MAPPLETHORPE, Robert
Self-Portrait (Triptych)
1972.
Photo silkscreen on graph paper (900x735mm). Inscribed in pencil in the bottom margin “For Francesco - [Signed] Robert Mapplethorpe ‘73”.
An early work from an important stage in the development of Mapplethorpe’s career. When he graduated from the Pratt Institute, Brooklyn in 1969, Mapplethorpe was making mixed-media collages using images torn from magazines. In 1971, he befriended John McKendry, curator of photographs at the Metropolitan Museum of Art, New York. McKendry allowed Mapplethorpe access to the Museum’s photography archives and later that year gave him his first Polaroid camera. Mapplethorpe initially used this camera to make material for use in his assemblages but he quickly began making self-portraits and exploring the possibilities photography offered as a medium in its own right, particularly after he met Sam Wagstaff in 1972. Wagstaff probably did more than anyone to ensure that photography began to be taken seriously as an art form in America. This triptych of self-portraits by Mapplethorpe makes explicit that link between photography and high art that Wagstaff was so keen to promote. The title itself is a reference medieval religious art, specifically altarpieces and Mapplethorpe’s extraordinary range of emotions captured in only three images, suggests the psychological depth of the greatest paintings. This is art photography of profound power.

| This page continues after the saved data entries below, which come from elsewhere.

Calculated properties

## RhCl(CO)2* → Rh(CO)2* + Cl* on Rh(111) precovered with 9.9 O/nm², lateral cell area: 1.01 nm²
r²SCAN+rVV10//rev-vdW-DF2 results
remark: the same calculation in rev-vdW-DF2 missed its lab check on clean surfaces' barriers; the layer rearranges into a higher form than its reference, and a lower one may exist; the search may have missed a lower arrangement of the layer; the slab's lower magnetic state isn't used
activation barrier from the adsorbed reactant: 0.66 eV
reverse activation barrier from the separately adsorbed products: 0.13 eV
energy of the transition state relative to the gas-phase reactant: -1.70 eV
energy of the transition state less that on the clean surface, both relative to the gas: 2.18 eV

## Ti6Ge5 [Ibam], r²SCAN geometry, c < a < b setting
LAK results
mean Fermi velocity: 1.94 ×10⁵ m/s

## amorphous Al2O3 surface with an OH density of 7.2 nm⁻², reaction [C6H6N]* + GaMe3 → Me* + [C6H6N]GaMe2 (GaMe3 = trimethylgallium) at a full inhibitor layer of aniline (bound by aniline + OH* → C6H6N* + H2O; 4.5 per nm²), less one molecule per cell,, 1.11 nm² slab cell, gas phase at 10 Pa
transition-state theory on ωB97M-V//r²SCAN+rVV10 results
remark: not checked against measurements; an unconfirmed saddle; one patch of a glass that a learned potential made; the slab has a lower form; with estimated vibrations
log10 of the net rate per site in s⁻¹, ignoring competing reactions (150 °C): -7.0
log10 of the net rate per site in s⁻¹, ignoring competing reactions (250 °C): -6.3
log10 of the net rate per site in s⁻¹, ignoring competing reactions (350 °C): -5.8

## single Au atom on freestanding 1H-WSe2 monolayer with two adjacent Se column vacancies (four Se atoms missing)
HSE06+rVV10 on r²SCAN+rVV10 geometries results
remark: not checked against measurements; leaving the opening costs more
barrier to pass through the sheet from where it lands: 1.00 eV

Francesco, to whom this work was given, is Francesco Scavullo, the fashion and portrait photographer whom Mapplethorpe would almost certainly have met through the grand and well-connected McKendry and Wagstaff. Scavullo shot the celebrated double portrait of Mapplethorpe standing behind Wagstaff with his arms around his shoulders. Scavullo owned this example of Triptych until his death and it came from his estate. There is some light foxing to the outer margins of the graph paper.